From: D Yuniskis on
Hi,

I'm designing a system using lots of COTS hardware.
IME, few of these things are ever designed *thinking*
about their roles in a *system*. Instead, someone
throws together a set of features, wraps some sort of
syntax around them (in/out) and throws it out into
the market. :<

As such, it's often difficult to know, with certainty,
that all of the devices you are attached to are
actually working, working *properly* or even POWERED UP!

<big frown>

Essentially, I have a processor, touch panel (EIA232),
printer (probably parallel), display, barcode scanner
(EIA232), electronic scale (EIA232) and *possibly*
a keyboard (probably *never* see a mouse!).
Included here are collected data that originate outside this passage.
Relaxed surfaces of IrAlBe2 (Fm-3m)

Miller indices refer to the conventional cell with roughly a = 5.5 Å. A slab's termination, or an adsorbate's site, needn't be the most stable one. Unless it was free, the lattice is the bulk crystal's, which may come from another functional.

A (111) slab (6 Al, 12 Be and 6 Ir atoms), relaxed in RPBE with the first 10 atoms held:
24
Lattice="4.0001 0 0 0 6.9283 0 0 0 24.1181" pbc="T T F"
Al 2 1.155 10.426
Al 0 4.619 10.426
Be 0 0 11.243
Be 2 3.464 11.243
Ir 0 2.309 12.059
Ir 2 5.774 12.059
Be 2 1.155 12.876
Be 0 4.619 12.876
Al 0 0 13.692
Al 2 3.464 13.692
Al 0 2.196 7.383
Be 2 0.838 7.98
Be 0 4.623 8.042
Ir 2 3.265 8.673
Be 2 5.59 8.651
Ir 0 6.891 8.871
Be 0 2.342 9.748
Be 0 2.277 14.37
Ir 0 4.656 15.247
Ir 2 1.354 15.445
Be 2 5.957 15.468
Be 2 3.781 16.138
Be 0 6.924 16.076
Al 0 2.423 16.735

A (111) slab (6 Al, 12 Be and 6 Ir atoms), relaxed in RPBE with the first 15 atoms held:
24
Lattice="4.0001 0 0 0 6.9283 0 0 0 24.1181" pbc="T T F"
Al 0 2.196 6.133
Be 2 0.838 6.73
Be 0 4.623 6.792
Ir 2 3.265 7.423
Be 2 5.59 7.401
Ir 0 6.891 7.621
Be 0 2.342 8.498
Al 2 1.155 9.176
Al 0 4.619 9.176
Be 0 0 9.993
Be 2 3.464 9.993
Ir 0 2.309 10.809
Ir 2 5.774 10.809
Be 2 1.155 11.626
Be 0 4.619 11.626
Al 2 3.613 12.525
Al 0 6.796 12.508
Be 0 2.222 13.101
Ir 0 4.614 14.064
Ir 2 1.307 14.216
Be 2 5.916 14.342
Be 0 6.887 14.88
Be 2 3.725 14.962
Al 0 2.37 15.489

A (111) slab with H added as an adsorbate (12 Al, 24 Be, 1 H and 12 Ir atoms), relaxed in RPBE with the first 30 atoms held:
49
Lattice="4.0001 6.9283 0 -4.0001 6.9283 0 0 0 24.1181" pbc="T T F"
Al 0 2.196 6.133
Al 0 9.124 6.133
Be -2 7.766 6.73
Be 2 7.766 6.73
Be 0 4.623 6.792
Be 0 11.552 6.792
Be -2 5.59 7.401
Be 2 5.59 7.401
Ir -2 10.193 7.423
Ir 2 10.193 7.423
Ir 0 6.891 7.621
Ir 0 13.819 7.621
Be 0 2.342 8.498
Be 0 9.271 8.498
Al 0 4.619 9.176
Al -2 8.083 9.176
Al 2 8.083 9.176
Al 0 11.547 9.176
Be 0 0 9.993
Be -2 3.464 9.993
Be 2 3.464 9.993
Be 0 6.928 9.993
Ir 0 2.309 10.809
Ir -2 5.774 10.809
Ir 2 5.774 10.809
Ir 0 9.238 10.809
Be 0 4.619 11.626
Be -2 8.083 11.626
Be 2 8.083 11.626
Be 0 11.547 11.626
Al -2.003 3.596 12.5
Al 2.003 3.596 12.5
Al 0 6.8 12.515
Al 0 13.731 12.487
Be 0 9.147 13.091
Be 0 2.213 13.224
Ir 0 4.574 14.028
Ir 0 11.519 14.041
Ir -2.011 8.208 14.149
Ir 2.011 8.208 14.149
Be -1.995 5.882 14.282
Be 1.995 5.882 14.282
Be 0 13.777 14.835
Be -2.004 3.698 14.901
Be 2.004 3.698 14.901
Be 0 6.836 14.868
Al 0 9.25 15.472
Al 0 2.309 15.7
H 0 2.392 17.299

A (111) slab with H added as an adsorbate (12 Al, 24 Be, 1 H and 12 Ir atoms), relaxed in RPBE with the first 30 atoms held:
49
Lattice="4.0001 6.9283 0 -4.0001 6.9283 0 0 0 24.1181" pbc="T T F"
Al 0 2.196 6.133
Al 0 9.124 6.133
Be -2 7.766 6.73
Be 2 7.766 6.73
Be 0 4.623 6.792
Be 0 11.552 6.792
Be -2 5.59 7.401
Be 2 5.59 7.401
Ir -2 10.193 7.423
Ir 2 10.193 7.423
Ir 0 6.891 7.621
Ir 0 13.819 7.621
Be 0 2.342 8.498
Be 0 9.271 8.498
Al 0 4.619 9.176
Al -2 8.083 9.176
Al 2 8.083 9.176
Al 0 11.547 9.176
Be 0 0 9.993
Be -2 3.464 9.993
Be 2 3.464 9.993
Be 0 6.928 9.993
Ir 0 2.309 10.809
Ir -2 5.774 10.809
Ir 2 5.774 10.809
Ir 0 9.238 10.809
Be 0 4.619 11.626
Be -2 8.083 11.626
Be 2 8.083 11.626
Be 0 11.547 11.626
Al -2 3.574 12.548
Al 2 3.671 12.524
Al 0.051 6.802 12.453
Al -0.051 13.73 12.453
Be 0.134 2.201 13.148
Be -0.133 9.129 13.148
Ir -0.008 4.693 14.031
Ir 0.01 11.621 14.031
Ir 2.001 8.309 14.19
Be -1.999 6.016 14.284
Be 2.001 5.977 14.264
Ir -1.999 8.307 14.649
Be -0.023 0.05 14.837
Be 0.026 6.977 14.837
Be 2 3.815 14.943
Be -1.998 3.897 14.984
Al -0.093 2.519 15.515
Al 0.096 9.448 15.514
H -1.992 7.649 16.128

A (111) slab with H added as an adsorbate (12 Al, 24 Be, 1 H and 12 Ir atoms), relaxed in RPBE with the first 30 atoms held:
49
Lattice="4.0001 6.9283 0 -4.0001 6.9283 0 0 0 24.1181" pbc="T T F"
Al 0 2.196 6.133
Al 0 9.124 6.133
Be -2 7.766 6.73
Be 2 7.766 6.73
Be 0 4.623 6.792
Be 0 11.552 6.792
Be -2 5.59 7.401
Be 2 5.59 7.401
Ir -2 10.193 7.423
Ir 2 10.193 7.423
Ir 0 6.891 7.621
Ir 0 13.819 7.621
Be 0 2.342 8.498
Be 0 9.271 8.498
Al 0 4.619 9.176
Al -2 8.083 9.176
Al 2 8.083 9.176
Al 0 11.547 9.176
Be 0 0 9.993
Be -2 3.464 9.993
Be 2 3.464 9.993
Be 0 6.928 9.993
Ir 0 2.309 10.809
Ir -2 5.774 10.809
Ir 2 5.774 10.809
Ir 0 9.238 10.809
Be 0 4.619 11.626
Be -2 8.083 11.626
Be 2 8.083 11.626
Be 0 11.547 11.626
Al -1.993 3.631 12.523
Al 1.992 3.633 12.527
Al 0.001 6.79 12.517
Al 0 13.752 12.526
Be -0.001 2.306 13.092
Be 0.002 9.15 13.094
Ir -0.001 11.492 14.067
Ir 0.001 4.594 14.24
Ir -1.998 8.173 14.175
Ir 2.001 8.175 14.182
Be -2.038 5.86 14.282
Be 2.039 5.862 14.295
Be -2.03 3.627 14.927
Be 2.031 3.624 14.932
Be 0.004 6.878 14.887
Be 0.001 13.724 14.897
Al 0 2.244 15.454
Al 0.002 9.236 15.477
H 0.003 5.377 15.719

A (111) slab (12 Al, 24 Be and 12 Ir atoms), relaxed in RPBE with the first 30 atoms held:
48
Lattice="4.0001 6.9283 0 -4.0001 6.9283 0 0 0 24.1181" pbc="T T F"
Al 0 2.196 6.133
Al 0 9.124 6.133
Be -2 7.766 6.73
Be 2 7.766 6.73
Be 0 4.623 6.792
Be 0 11.552 6.792
Be -2 5.59 7.401
Be 2 5.59 7.401
Ir -2 10.193 7.423
Ir 2 10.193 7.423
Ir 0 6.891 7.621
Ir 0 13.819 7.621
Be 0 2.342 8.498
Be 0 9.271 8.498
Al 0 4.619 9.176
Al -2 8.083 9.176
Al 2 8.083 9.176
Al 0 11.547 9.176
Be 0 0 9.993
Be -2 3.464 9.993
Be 2 3.464 9.993
Be 0 6.928 9.993
Ir 0 2.309 10.809
Ir -2 5.774 10.809
Ir 2 5.774 10.809
Ir 0 9.238 10.809
Be 0 4.619 11.626
Be -2 8.083 11.626
Be 2 8.083 11.626
Be 0 11.547 11.626
Al -2 3.622 12.536
Al 2 3.622 12.536
Al 0 6.793 12.503
Al 0 13.721 12.503
Be 0 2.219 13.096
Be 0 9.147 13.095
Ir 0 4.616 14.064
Ir 0 11.546 14.065
Ir -2 8.242 14.208
Ir 2 8.242 14.208
Be -1.999 5.918 14.331
Be 1.999 5.918 14.331
Be 0 6.883 14.876
Be 0 13.812 14.875
Be -2.001 3.742 14.969
Be 2.001 3.742 14.969
Al 0 2.372 15.484
Al 0 9.3 15.483

A (100) slab (6 Al, 12 Be and 6 Ir atoms), relaxed in RPBE with the first 12 atoms held:
24
Lattice="4.0001 0 0 0 8.0001 0 0 0 22.8054" pbc="T T F"
Be 2 0 9.988
Be 0 2 9.988
Be 2 4 9.988
Be 0 6 9.988
Ir 0 0 11.403
Al 2 2 11.403
Ir 0 4 11.403
Al 2 6 11.403
Be 2 0 12.817
Be 0 2 12.817
Be 2 4 12.817
Be 0 6 12.817
Al 0 5.245 7.5
Be 2 3.91 7.725
Be 0 2.71 7.806
Al 0 0.05 8.389
Ir 2 1.888 8.716
Ir 2 6.141 8.661
Ir 2 2.112 14.089
Ir 2 5.859 14.145
Al 0 3.951 14.416
Be 0 1.29 14.999
Be 2 0.091 15.081
Al 0 6.755 15.305

A (100) slab (6 Al, 12 Be and 6 Ir atoms), relaxed in RPBE with the first 14 atoms held:
24
Lattice="4.0001 0 0 0 8.0001 0 0 0 22.8054" pbc="T T F"
Al 0 5.245 6.25
Be 2 3.91 6.475
Be 0 2.71 6.556
Al 0 0.05 7.139
Ir 2 6.141 7.411
Ir 2 1.888 7.466
Be 2 0 8.738
Be 0 2 8.738
Be 2 4 8.738
Be 0 6 8.738
Ir 0 0 10.153
Al 2 2 10.153
Ir 0 4 10.153
Al 2 6 10.153
Be 2 4.03 11.473
Be 0 1.775 11.626
Be 0 6.194 11.626
Be 2 7.984 11.733
Ir 2 2.146 12.858
Ir 2 5.851 12.922
Al 0 3.96 13.067
Be 0 1.331 13.844
Be 2 0.127 13.925
Al 0 6.758 14.122

A (100) slab with H added as an adsorbate (12 Al, 24 Be, 1 H and 12 Ir atoms), relaxed in RPBE with the first 28 atoms held:
49
Lattice="8.0001 0 0 0 8.0001 0 0 0 22.8054" pbc="T T F"
Al 0 5.245 6.25
Al 4 5.245 6.25
Be 2 3.91 6.475
Be 6 3.91 6.475
Be 0 2.71 6.556
Be 4 2.71 6.556
Al 0 0.05 7.139
Al 4 0.05 7.139
Ir 2 6.141 7.411
Ir 6 6.141 7.411
Ir 2 1.888 7.466
Ir 6 1.888 7.466
Be 2 0 8.738
Be 6 0 8.738
Be 0 2 8.738
Be 4 2 8.738
Be 2 4 8.738
Be 6 4 8.738
Be 0 6 8.738
Be 4 6 8.738
Ir 0 0 10.153
Ir 4 0 10.153
Al 2 2 10.153
Al 6 2 10.153
Ir 0 4 10.153
Ir 4 4 10.153
Al 2 6 10.153
Al 6 6 10.153
Be 6 4.03 11.44
Be 2 3.969 11.486
Be 0.07 1.784 11.643
Be 3.93 1.784 11.643
Be -0.001 6.226 11.629
Be 4.001 6.226 11.629
Be 2 0.021 11.732
Be 6 7.969 11.729
Ir 6 2.134 12.818
Ir 2 5.845 12.91
Ir 6 5.837 12.912
Ir 2 2.2 13.091
Al 4.031 3.981 13.054
Al 7.969 3.981 13.054
Be 2 0.066 13.924
Be 6 0.12 13.923
Be 4.039 1.311 13.86
Be 7.961 1.311 13.86
Al 4.017 6.734 14.131
Al 7.984 6.734 14.131
H 2 2.337 14.723

A (100) slab with H added as an adsorbate (12 Al, 24 Be, 1 H and 12 Ir atoms), relaxed in RPBE with the first 28 atoms held:
49
Lattice="8.0001 0 0 0 8.0001 0 0 0 22.8054" pbc="T T F"
Al 0 5.245 6.25
Al 4 5.245 6.25
Be 2 3.91 6.475
Be 6 3.91 6.475
Be 0 2.71 6.556
Be 4 2.71 6.556
Al 0 0.05 7.139
Al 4 0.05 7.139
Ir 2 6.141 7.411
Ir 6 6.141 7.411
Ir 2 1.888 7.466
Ir 6 1.888 7.466
Be 2 0 8.738
Be 6 0 8.738
Be 0 2 8.738
Be 4 2 8.738
Be 2 4 8.738
Be 6 4 8.738
Be 0 6 8.738
Be 4 6 8.738
Ir 0 0 10.153
Ir 4 0 10.153
Al 2 2 10.153
Al 6 2 10.153
Ir 0 4 10.153
Ir 4 4 10.153
Al 2 6 10.153
Al 6 6 10.153
Be 5.973 4.038 11.434
Be 2.032 4.041 11.484
Be 3.977 1.751 11.641
Be 3.992 6.209 11.643
Be 0.006 1.649 11.689
Be 0.019 6.321 11.701
Be 1.968 7.982 11.72
Be 6.002 7.978 11.76
Ir 5.993 2.166 12.83
Ir 1.986 2.122 12.889
Ir 6.017 5.839 12.928
Al 0.003 3.934 12.961
Ir 2.017 5.88 12.985
Al 3.99 3.957 13.08
Be 2.085 0.102 13.886
Be 4.04 1.34 13.873
Be 7.962 1.477 13.91
Be 6.075 0.15 13.956
Al 7.995 6.49 14.24
Al 4.067 6.769 14.156
H 7.454 0.259 14.787

A (100) slab (12 Al, 24 Be and 12 Ir atoms), relaxed in RPBE with the first 28 atoms held:
48
Lattice="8.0001 0 0 0 8.0001 0 0 0 22.8054" pbc="T T F"
Al 0 5.245 6.25
Al 4 5.245 6.25
Be 2 3.91 6.475
Be 6 3.91 6.475
Be 0 2.71 6.556
Be 4 2.71 6.556
Al 0 0.05 7.139
Al 4 0.05 7.139
Ir 2 6.141 7.411
Ir 6 6.141 7.411
Ir 2 1.888 7.466
Ir 6 1.888 7.466
Be 2 0 8.738
Be 6 0 8.738
Be 0 2 8.738
Be 4 2 8.738
Be 2 4 8.738
Be 6 4 8.738
Be 0 6 8.738
Be 4 6 8.738
Ir 0 0 10.153
Ir 4 0 10.153
Al 2 2 10.153
Al 6 2 10.153
Ir 0 4 10.153
Ir 4 4 10.153
Al 2 6 10.153
Al 6 6 10.153
Be 2 4.032 11.464
Be 6 4.031 11.463
Be 0.001 1.756 11.633
Be 4 1.756 11.633
Be 0 6.21 11.63
Be 4 6.21 11.63
Be 2 7.984 11.731
Be 6 7.984 11.731
Ir 2 2.149 12.858
Ir 6 2.149 12.858
Ir 6 5.85 12.921
Ir 2 5.85 12.921
Al 0.001 3.96 13.059
Al 3.999 3.96 13.059
Be 2 0.129 13.922
Be 6 0.13 13.923
Be 0 1.332 13.854
Be 4 1.332 13.854
Al 0 6.761 14.122
Al 4 6.761 14.122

Each of these things has smarts. And, each was designed
without concern for any of the others *or* the processor
that talks to all of them.

So, it is possible for the touch panel to get "hung"
(i.e., you can't count on getting valid input from
it!). Or, the printer. Or the barcode scanner. Or
the scale. Or...

Much of the user's interaction is designed to have an
incredibly lightweight user interface. I.e., seldom
even *looking* at the display. Also, the individual
components may not be closely colocated (so, you
can't count on the user to *see* that the printer
isn't working, etc.)

The software is set up with a daemon for each device
to (hopefully) detect communication problems, devices
that are powered down or misconfigured, etc. But,
many devices haven't been designed with keep-alive
protocols in mind. And, most don't formally specify
how they behave when you try talking to them
"regularly" (i.e., trying to exploit configuration
commands that IN THEORY shouldn't affect normal
operation -- but end up doing so! :< )

Each "node" is configured independantly of the others.
E.g., one might have a barcode scanner but no printer;
another might have a printer but no touch screen; another
might have a scale but no *display*! Managing the
configuration isn't a problem. *But*, the variations
mean that you can't rely on any particular device
being present at *each* node (except the processor).
I.e., you can't just flash messages on a screen;
or tell someone to type "REBOOT", etc.

There are only about 30 of these at each location. But,
there won't be any MTS around to support them. So, if
something doesn't *seem* to be working correctly, I need
a simple protocol for (nontechnical) users to get things
back to a known/running condition.

It *seems* like the only realistic AND INTUITIVE protocol
for "recovery" is to sequence power to the devices in
question. Ideally, to *every* device at a node -- though
remembering to do so may be a problem (so I need to deal
with the possibility that some devices might get reset while
others aren't).

And, of course, the software has to take measures to
protect pending transactions as this sort of "problem"
can come up at any time.

What problems am I failing to foresee? Are there any
other (practical) ways of doing this?

Thx,
--don